Extra and Ordinary Parenting
Extraordinary parenting takes place in the ordinary moments.
I heard this quote during a Father’s Day message at church, and I’ve been thinking about it ever since. (As a mom to small children the words “ordinary moments” seem to be never-ending.)
And they often seem inconvenient. Like when your daughter reveals the toy in her hands that you are certain didn’t get scanned and paid for in Target. You just buckled her into her seat and it’s encroaching on lunch time, for you and her. And you have the choice to start the car and drive home, dismissing the petty-theft, or use this incredibly ill-timed moment to teach her a lesson.
“Ordinary” is how we describe everyday challenges. Like being summoned to be the referee, for the 10th time in the past hour. All you’re trying to do is send a few emails before 10 o’clock and you have given already given your children the warning. But now you must follow through with the consequence you threatened not 20 minutes ago, or, dismiss what is a distraction.

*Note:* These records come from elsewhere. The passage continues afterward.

DFT results

compound  symmetry  case  method  result
ordered ZnSn0.5Ge0.5O3  R3  (0001)-plane biaxial strain: +1.6%  HSE06@PBE  theoretical energy gap 3.05 eV
LuAlN2  P4/mmm  lattice parameters set to GaAlN2 values  DFT (PBE)  theoretical energy gap 0.00 eV
Pt3Se2Te4  C2/m  C2/m order with 39% unlike pairs  PBE+D3(BJ)  average volume per atom 23.1 A^3/atom
ordered SrHf0.5Zr0.5O3  Pmna  -  MACE-MPA-0+D3(BJ) (machine-learned potential)  heat of formation -3.57 eV atom⁻¹
SnMoS2Se2  R3m  -  PBE+D3(BJ)  heat of formation -0.39 eV atom⁻¹
SnSSe  -  2D form  r2SCAN meta-GGA  theoretical energy gap 1.22 eV
Ti4W2CN  P-3m1  -  DFT (PBE)  theoretical energy gap 0.00 eV
lead iodide  -  2D form  rSCAN  VBM depth below vacuum 6.74 eV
Simulation summary

In₂PAs (P3m1, trigonal) by DFT (PBEsol) -> average volume per atom 26.8 A^3/atom
alpha-Pb3V2O8 (C2) by DFT (PBEsol) -> unit cell dimension a 9.354 Å, lattice parameter b 6.236 Å, lattice constant c 7.438 Å, density 7.314 g/cm3, mean nearest-neighbor separation 1.879 Å, conventional unit cell angle β 117.0 ° [expt.: a = 9.348 Å (diffraction, on the paper's own axes)]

When you are visiting with a friend at the park, “ordinary” moments happen routinely. You know what’s happened by looking at his face. He doesn’t even need to tell you why he’s in level 3 melt-down. You see the slightly older boys running in the opposite direction. Bullying conversations are hard to have. And maybe you’re the parent of the older bullies, and your ordinary moment is having an equally difficult chat with your son.
Extraordinary moments take place all the time. And often we view them as interruptions, inconveniences or distractions to the more important things in our day.

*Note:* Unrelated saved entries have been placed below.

Simulation summary

compound	case	method	remark	result
the reaction CH2C(O)CHC(CH)O* + O* → CH2C(O)CHC(C)O* + OH* on Rh(211)	-	harmonic transition-state theory on RPBE//rev-vdW-DF2	-	log10 of the forward rate constant in s⁻¹ (200 °C, per site at unit coverages) -0.6; log10 of the forward rate constant in s⁻¹ (300 °C, per site at unit coverages) 1.8; log10 of the forward rate constant in s⁻¹ (400 °C, per site at unit coverages) 3.6; log10 of the backward rate constant in s⁻¹ (300 °C, per site at unit coverages) -2.7
CHCHCCH* dissociation to CHCHCC* + H* at the (10-15) surface of ruthenium	-	harmonic transition-state theory on optB88-vdW//rev-vdW-DF2	the same calculation in rev-vdW-DF2 missed its lab check on barriers	log10 of the forward rate constant in s⁻¹ (200 °C) 8.5; log10 of the forward rate constant in s⁻¹ (300 °C) 9.4; log10 of the forward rate constant in s⁻¹ (400 °C) 10.0; log10 of the backward rate constant in s⁻¹ (300 °C, per site at unit coverages) 6.1
CH2NCH2(a) → CH2NCH(a) + H(a) on NiSi(111)-Ni/Si	-	harmonic transition-state theory on optB88-vdW//rev-vdW-DF2	the same calculation in rev-vdW-DF2 missed its lab check on barriers	log10 of the forward rate constant in s⁻¹ (200 °C) 1.1; log10 of the forward rate constant in s⁻¹ (300 °C) 3.2; log10 of the forward rate constant in s⁻¹ (400 °C) 4.7; log10 of the backward rate constant in s⁻¹ (300 °C, per site at unit coverages) 3.4
BBr3* dissociation to BBr2* + Br* at the (111) surface of molybdenum	-	harmonic transition-state theory on optB88-vdW//rev-vdW-DF2	the same calculation in rev-vdW-DF2 missed its lab check on barriers; a reactant or product has no intact minimum	log10 of the forward rate constant in s⁻¹ (200 °C) 12.6; log10 of the forward rate constant in s⁻¹ (300 °C) 12.6; log10 of the forward rate constant in s⁻¹ (400 °C) 12.6; log10 of the reaction probability per collision from the gas (300 °C) 0.0
splitting of adsorbed Ta(CH3O)(NH) into adsorbed Ta(CH3O)N and one hydrogen adatom on the nitrogen-terminated (10-11) plane of epsilon-phase TaN	-	harmonic transition-state theory on optB88-vdW//rev-vdW-DF2	the same calculation in rev-vdW-DF2 missed its lab check on barriers	log10 of the forward rate constant in s⁻¹ (200 °C) 5.6; log10 of the forward rate constant in s⁻¹ (300 °C) 6.9; log10 of the forward rate constant in s⁻¹ (400 °C) 7.8; log10 of the backward rate constant in s⁻¹ (300 °C, per site at unit coverages) 0.0
the reaction Al(CH2CHCH2)Cl2* → Al(CH2CHCH2)Cl* + Cl* on Al/Ir-terminated IrAl(110)	-	harmonic transition-state theory on rev-vdW-DF2	this method missed its lab check on barriers	log10 of the forward rate constant in s⁻¹ (200 °C) 10.3; log10 of the forward rate constant in s⁻¹ (300 °C) 10.8; log10 of the forward rate constant in s⁻¹ (400 °C) 11.1; log10 of the backward rate constant in s⁻¹ (300 °C, per site at unit coverages) 10.8; log10 of the reaction probability per collision from the gas (300 °C) 0.0
CH3C* dissociation into CH3* and C* on the Al/Rh-terminated RhAl(110) surface	-	harmonic transition-state theory on optB88-vdW//rev-vdW-DF2	the same calculation in rev-vdW-DF2 missed its lab check on barriers	log10 of the forward rate constant in s⁻¹ (200 °C) -7.6; log10 of the forward rate constant in s⁻¹ (300 °C) -4.1; log10 of the forward rate constant in s⁻¹ (400 °C) -1.7; log10 of the backward rate constant in s⁻¹ (300 °C, per site at unit coverages) 6.1
CH3C(C)CH2(a) → CH2C(C)CH2(a) + H(a) on the Al-terminated (110) face of Al3Ta	-	harmonic transition-state theory on RPBE//rev-vdW-DF2	-	log10 of the forward rate constant in s⁻¹ (200 °C) 0.3; log10 of the forward rate constant in s⁻¹ (300 °C) 2.6; log10 of the forward rate constant in s⁻¹ (400 °C) 4.1; log10 of the backward rate constant in s⁻¹ (300 °C, per site at unit coverages) 6.5
adsorbed SiH4 + adsorbed F → adsorbed SiH3 + adsorbed HF on Si-terminated tetragonal MoSi2(112)	-	harmonic transition-state theory on RPBE//rev-vdW-DF2	-	log10 of the forward rate constant in s⁻¹ (200 °C, per site at unit coverages) -9.5; log10 of the forward rate constant in s⁻¹ (300 °C, per site at unit coverages) -5.9; log10 of the forward rate constant in s⁻¹ (400 °C, per site at unit coverages) -3.3; log10 of the backward rate constant in s⁻¹ (300 °C, per site at unit coverages) 1.5
AlH3Br* ⟶ AlH2Br* + H* at the Al-terminated (110) facet of γ-phase TiAl	-	harmonic transition-state theory on optB88-vdW//rev-vdW-DF2	the same calculation in rev-vdW-DF2 missed its lab check on barriers; a bond is so stretched that an adsorbate may be little more than its pieces	log10 of the forward rate constant in s⁻¹ (200 °C) 11.6; log10 of the forward rate constant in s⁻¹ (300 °C) 11.9; log10 of the forward rate constant in s⁻¹ (400 °C) 12.1; log10 of the backward rate constant in s⁻¹ (300 °C, per site at unit coverages) 9.8
elementary step Al(CH3)F2* + * → AlF2* + CH3* on Al-terminated Al3Ti(110)	-	harmonic transition-state theory on optB88-vdW//rev-vdW-DF2	the same calculation in rev-vdW-DF2 missed its lab check on barriers	log10 of the forward rate constant in s⁻¹ (200 °C) 6.9; log10 of the forward rate constant in s⁻¹ (300 °C) 7.8; log10 of the forward rate constant in s⁻¹ (400 °C) 8.5; log10 of the backward rate constant in s⁻¹ (300 °C, per site at unit coverages) 12.2; log10 of the reaction probability per collision from the gas (300 °C) 0.0
reaction Si(CH3)2(N(C(CH3)(NCH(CH3)2))(CH(CH3)2))* → iPr-amd* + Si(CH3)2* on Cu(111)	iPr-amd: N,N'-diisopropylacetamidinate	harmonic transition-state theory on rev-vdW-DF2	this method missed its lab check on barriers	log10 of the forward rate constant in s⁻¹ (200 °C) 6.1; log10 of the forward rate constant in s⁻¹ (300 °C) 7.3; log10 of the forward rate constant in s⁻¹ (400 °C) 8.1; log10 of the backward rate constant in s⁻¹ (300 °C, per site at unit coverages) 7.8
decomposition of adsorbed Al(CH3)ClI to adsorbed AlClI and adsorbed CH3 on Al/Sc-terminated Al3Sc(111)	-	harmonic transition-state theory on rev-vdW-DF2	this method missed its lab check on barriers	log10 of the forward rate constant in s⁻¹ (200 °C) 1.7; log10 of the forward rate constant in s⁻¹ (300 °C) 3.5; log10 of the forward rate constant in s⁻¹ (400 °C) 4.8; log10 of the backward rate constant in s⁻¹ (300 °C, per site at unit coverages) 7.9; log10 of the reaction probability per collision from the gas (300 °C) 0.0
elementary step NH(ads) + O(ads) → OH(ads) + N(ads) on W(110)	-	harmonic transition-state theory on r2SCAN+rVV10//rev-vdW-DF2	the same calculation in rev-vdW-DF2 missed its lab check on barriers	log10 of the forward rate constant in s⁻¹ (200 °C, per site at unit coverages) -4.4; log10 of the forward rate constant in s⁻¹ (300 °C, per site at unit coverages) -1.3; log10 of the forward rate constant in s⁻¹ (400 °C, per site at unit coverages) 0.8; log10 of the backward rate constant in s⁻¹ (300 °C, per site at unit coverages) 7.7
C2H2* + O* → CHC* + OH* on Ir(211)	-	harmonic transition-state theory on r2SCAN+rVV10//rev-vdW-DF2	the same calculation in rev-vdW-DF2 missed its lab check on barriers	log10 of the forward rate constant in s⁻¹ (200 °C, per site at unit coverages) -7.6; log10 of the forward rate constant in s⁻¹ (300 °C, per site at unit coverages) -3.9; log10 of the forward rate constant in s⁻¹ (400 °C, per site at unit coverages) -1.3; log10 of the backward rate constant in s⁻¹ (300 °C, per site at unit coverages) -5.4
the reaction CH3CHNCH3* → CH3CNCH3* + H* on Si-terminated IrSi(011) (axes b < a < c)	-	harmonic transition-state theory on r2SCAN+rVV10//rev-vdW-DF2	the same calculation in rev-vdW-DF2 missed its lab check on barriers	log10 of the forward rate constant in s⁻¹ (200 °C) 9.4; log10 of the forward rate constant in s⁻¹ (300 °C) 9.9; log10 of the forward rate constant in s⁻¹ (400 °C) 10.2; log10 of the backward rate constant in s⁻¹ (300 °C, per site at unit coverages) 4.7; log10 of the reaction probability per collision from the gas (300 °C) 0.0
cyclopentadienyl detachment step on Al–Co-terminated CoAl(110) (Al(N(CH3)2)2(Cp)* → Al(N(CH3)2)2* + (Cp)*)	-	harmonic transition-state theory on RPBE//rev-vdW-DF2	the program warned about an electronic state	log10 of the forward rate constant in s⁻¹ (200 °C) 12.2; log10 of the forward rate constant in s⁻¹ (300 °C) 12.5; log10 of the forward rate constant in s⁻¹ (400 °C) 12.7
surface reaction CH2CHCHNC(a) → CH2CHCH(a) + CN(a) over Ni-terminated Ni2Si(100) (δ phase, axes b < a < c)	-	harmonic transition-state theory on RPBE//rev-vdW-DF2	-	log10 of the forward rate constant in s⁻¹ (200 °C) 1.7; log10 of the forward rate constant in s⁻¹ (300 °C) 3.7; log10 of the forward rate constant in s⁻¹ (400 °C) 5.1; log10 of the backward rate constant in s⁻¹ (300 °C, per site at unit coverages) 2.6
c-C5H5(a) → c-[CCHCHCHCH](a) + H(a) on Ni(111)	-	harmonic transition-state theory on rev-vdW-DF2	this method missed its lab check on barriers	log10 of the forward rate constant in s⁻¹ (200 °C) 2.2; log10 of the forward rate constant in s⁻¹ (300 °C) 4.1; log10 of the forward rate constant in s⁻¹ (400 °C) 5.6; log10 of the backward rate constant in s⁻¹ (300 °C, per site at unit coverages) 9.2
SiHI3(a) → SiHI2(a) + I(a) on the Si-terminated (10-12) face of NbSi2	-	harmonic transition-state theory on RPBE//rev-vdW-DF2	an adsorbate has partly split; the barrier may be too low, as DFT didn't follow the whole path	log10 of the forward rate constant in s⁻¹ (200 °C) 11.3; log10 of the forward rate constant in s⁻¹ (300 °C) 11.5; log10 of the forward rate constant in s⁻¹ (400 °C) 11.7
reaction Co(CO)4* → Co(CO)3* + CO* on Si-terminated CoSi2(111) precovered with 3.6 CO per nm²	surface cell area 1.12 nm²	harmonic transition-state theory on RPBE//rev-vdW-DF2	the barrier may be far too high, as the top wasn't joined to the reactant; no saddle, as the path falls straight to the products; may be too fast, as any rise to the separated fragments isn't counted	log10 of the forward rate constant in s⁻¹ (200 °C) 8.0; log10 of the forward rate constant in s⁻¹ (300 °C) 8.9; log10 of the forward rate constant in s⁻¹ (400 °C) 9.5; log10 of the reaction probability per collision from the gas (300 °C, if the layer doesn't block it) -9.5
SiHN(CH3)2* → N(CH3)2* + SiH* on the Si-terminated TiSi(210) surface (b < c < a)	-	harmonic transition-state theory on RPBE//rev-vdW-DF2	-	log10 of the forward rate constant in s⁻¹ (200 °C) 4.5; log10 of the forward rate constant in s⁻¹ (300 °C) 6.2; log10 of the forward rate constant in s⁻¹ (400 °C) 7.4; log10 of the backward rate constant in s⁻¹ (300 °C, per site at unit coverages) 11.1
BH2Cl* dissociation to BH2* + Cl* at the (0001) surface of cobalt	-	harmonic transition-state theory on r2SCAN+rVV10//rev-vdW-DF2	the same calculation in rev-vdW-DF2 missed its lab check on barriers	log10 of the forward rate constant in s⁻¹ (200 °C) 10.6; log10 of the forward rate constant in s⁻¹ (300 °C) 11.1; log10 of the forward rate constant in s⁻¹ (400 °C) 11.4; log10 of the backward rate constant in s⁻¹ (300 °C, per site at unit coverages) 8.0; log10 of the reaction probability per collision from the gas (300 °C) 0.0
Mo(NH3)(CO)5_ads → Mo(NH3)(CO)4_ads + CO_ads on Mo2N(001) (β phase, Mo/N surface termination)	-	harmonic transition-state theory on RPBE//rev-vdW-DF2	an earlier saddle may be higher; the saddle is mainly another motion than the bond's breaking	log10 of the forward rate constant in s⁻¹ (200 °C) 9.2; log10 of the forward rate constant in s⁻¹ (300 °C) 9.9; log10 of the forward rate constant in s⁻¹ (400 °C) 10.3; log10 of the backward rate constant in s⁻¹ (300 °C, per site at unit coverages) 1.3
SiCl2_ad → SiCl_ad + Cl_ad on the (010) facet of ScSi terminated by both Sc and Si (axis lengths c < a < b)	-	harmonic transition-state theory on optB88-vdW//rev-vdW-DF2	the same calculation in rev-vdW-DF2 missed its lab check on barriers; the barrier may be far too high, as the path may not begin at the reactant's lowest pose; only an estimate, as no saddle converged	log10 of the forward rate constant in s⁻¹ (200 °C) 5.7; log10 of the forward rate constant in s⁻¹ (300 °C) 6.9; log10 of the forward rate constant in s⁻¹ (400 °C) 7.8; log10 of the reaction probability per collision from the gas (300 °C) 0.0
SiClF3(a) → SiF3(a) + Cl(a) on the Si-terminated (110) face of Mo3Si	-	harmonic transition-state theory on rev-vdW-DF2	this method missed its lab check on barriers	log10 of the forward rate constant in s⁻¹ (200 °C) 8.4; log10 of the forward rate constant in s⁻¹ (300 °C) 9.0; log10 of the forward rate constant in s⁻¹ (400 °C) 9.4; log10 of the backward rate constant in s⁻¹ (300 °C, per site at unit coverages) 2.6; log10 of the reaction probability per collision from the gas (300 °C) -4.6
CHNH2* → CNH2* + H* on the Si/Ti-terminated C54-TiSi2(131) surface (lattice parameters a < b < c)	-	harmonic transition-state theory on r2SCAN+rVV10//rev-vdW-DF2	the same calculation in rev-vdW-DF2 missed its lab check on barriers	log10 of the forward rate constant in s⁻¹ (200 °C) 5.4; log10 of the forward rate constant in s⁻¹ (300 °C) 6.8; log10 of the forward rate constant in s⁻¹ (400 °C) 7.7; log10 of the backward rate constant in s⁻¹ (300 °C, per site at unit coverages) 8.2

We don’t see them as opportunities. To be sure, they provide a chance for us to don our super-parent capes and teach our children lessons of integrity, compassion, work ethic, kindness, faithfulness and other important truths. They are hardly ever simple or easy, and rarely do we categorize them as “fun”.

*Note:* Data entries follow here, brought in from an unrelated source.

Calculated properties

| Compound | Space group | Method | Result |
|---|---|---|---|
| PbSi4CGe4 | Imm2, No. 44 | r2SCAN | mass density 5.017 g/cm3; mean nearest-neighbour distance 2.313 angstrom; cell length a 3.778 angstrom; unit cell dimension b 3.915 angstrom; length of lattice vector c 27.84 angstrom; Pb-site bond length averaged over the 2 nearest neighbours 2.371 angstrom |
| ordered Hf0.6Ti0.4N | Immm, No. 71 | PBEsol | mass density 10.99 g/cm3; mean nearest-neighbour distance 2.164 angstrom; cell length a 3.104 angstrom; unit cell dimension b 4.400 angstrom; length of lattice vector c 15.51 angstrom; Ti-site bond length averaged over the 6 nearest neighbours 2.171 angstrom |
| HfBaS2 | R3m, No. 160 | PBEsol | mass density 5.334 g/cm3; mean nearest-neighbour distance 2.547 angstrom; cell length a 4.186 angstrom; length of lattice vector c 23.39 angstrom; average distance from the S site to its first coordination shell 2.460 angstrom |
| ScKCs2I6 | Fm-3m, No. 225 | r2SCAN | mass density 3.845 g/cm3; mean nearest-neighbour distance 3.232 angstrom; cell length a 12.43 angstrom; Sc-site bond length averaged over the 6 nearest neighbours 2.885 angstrom |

DFT results

r2SCAN meta-GGA predicts that a neutral vacancy on the vanadium sublattice (v_V) in cubic VIr7 (Fm-3m) (simulation box of 32 atoms) has a density of states within about 0.4 eV of the Fermi energy of 0.810 states/eV per atom.
GGA-PBEsol gives N substituting for O (site 2 of 2) in Sc2VAlO6 (R3) (4.17% N) a density of states within about 0.4 eV of the Fermi energy of 0.319 states/eV per atom, a spin polarisation in the vicinity of the Fermi level of 99.84 %, a cell spin magnetic moment of 7 μ_B and a maximum local spin moment of 1.488 μ_B.
DFT-LDA gives trigonal Ti5Ge3 (P-31m) a density of states within about 0.4 eV of the Fermi energy of 0.771 states/eV per atom.
HSE06 hybrid DFT gives a neutral vacancy on the Pt sublattice (V_Pt) in tetragonal WPtCu (P4/nmm) (simulation box of 54 atoms) a density of states within about 0.4 eV of the Fermi energy of 0.314 states/eV per atom.
r2SCAN+rVV10 gives rhombohedral SnGe3Pb3C3 (R3m) a density of states within about 0.4 eV of the Fermi energy of 0.366 states/eV per atom.
r2SCAN meta-GGA gives rhombohedral Sr2Al3Sn (R-3m) a density of states within about 0.4 eV of the Fermi energy of 0.385 states/eV per atom.
HSE06 hybrid DFT gives a neutral Ga-on-Y antisite (Ga_Y) in tetragonal Y2Cu4GaAl3 (P-4m2) (simulation box of 30 atoms) a density of states within about 0.4 eV of the Fermi energy of 0.352 states/eV per atom.
r2SCAN+SOC predicts that a Zn substitutional on Pt (Zn_Pt) in orthorhombic CaPtGe (Imm2) (sublattice concentration 1/8) has a density of states within about 0.4 eV of the Fermi energy of 0.292 states/eV per atom.
WC gives L11 PtCu (R-3m) a density of states within about 0.4 eV of the Fermi energy of 0.559 states/eV per atom.
r2SCAN meta-GGA gives tetragonal TiAu2Sn (P4/mmm) a density of states within about 0.4 eV of the Fermi energy of 0.651 states/eV per atom.
HSE06 hybrid DFT predicts that a neutral vacancy on the Cu sublattice (V_Cu) (site 1 of 2) in hexagonal YbCu2 (P6_3/mmc) (simulation box of 36 atoms) (remark: doubtful) has a density of states within about 0.4 eV of the Fermi energy of 0.402 states/eV per atom.
rVV10 predicts that a neutral vacancy on the Pt sublattice (V_Pt) (next to 5 Se and 1 Te) in monoclinic Pt3SSe3Te2 (Cm) (simulation box of 27 atoms) (remark: doubtful: the average over energy may be far from the value at the Fermi level itself, and can even change the other way) has a density of states within about 0.4 eV of the Fermi energy of 0.331 states/eV per atom.
HSEsol gives rhombohedral W4Cr9 (R-3m) a density of states within about 0.4 eV of the Fermi energy of 0.683 states/eV per atom.
optB88-vdW predicts that trigonal TiSi4TaC6 (P3m1) has a density of states within about 0.4 eV of the Fermi energy of 0.179 states/eV per atom.
HSE06 hybrid DFT predicts that trigonal Ta3MoZn8 (P3m1) has a density of states within about 0.4 eV of the Fermi energy of 0.268 states/eV per atom.
DFT-LDA predicts that a Nb substitutional on Mo (Nb_Mo) in tetragonal WMoSn (I4/mmm) (sublattice concentration 1/10) has a density of states within about 0.4 eV of the Fermi energy of 0.433 states/eV per atom.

But fast forward a couple days, or weeks, months or years and what you see is character oozing out of your toddler turned small child, or the high-schooler who was just starting kindergarten – like yesterday.
When your daughter turns into a young woman who refuses to shop-lift like her teenage friends, or your son comes home from school in the 5th grade with a black eye because he stood up for the underdog, or when your children prefer one another, serve their siblings, and look out for smaller kids, you see the fruit of those seemingly insignificant moments of the past.
And honestly, it is hard some days to recognize these events as what they could be. I often wish I push a fast forward to the “easier” years (clearly I am naive, right?)
Some days I wish I could drive in silence, or turn on the radio and drown out the incessant singing of Frozen songs. But instead I continue to belt out “Let It Go” along with my girls because I know we will all end up laughing like crazy and having a good time. And those are more of the extraordinary moments that I want them to remember.
Not just the lessons learned and the opportunities for growth, but also the fun, laughter-filled adventures we embarked on together. Whether at the beach, the park, walking our neighborhood, in the kitchen baking banana bread, or jumping over hot lava in the living room.
Because extraordinary parenting takes place in all sorts of ordinary ways. In the words we speak and the way we extend kindness, patience, and mercy towards our children. In the way we cultivate a love of learning, of creativity and imagination in them, and breathe life into those natural strengths and passions that we see emerge at a young age.
So let’s embrace this day and this week with fresh perspective. Let’s choose to sing louder, play longer and dance with more intention. Let’s choose to see what lies behind the distraction, the inconvenient in the day and breathe something extra into those ordinary moments.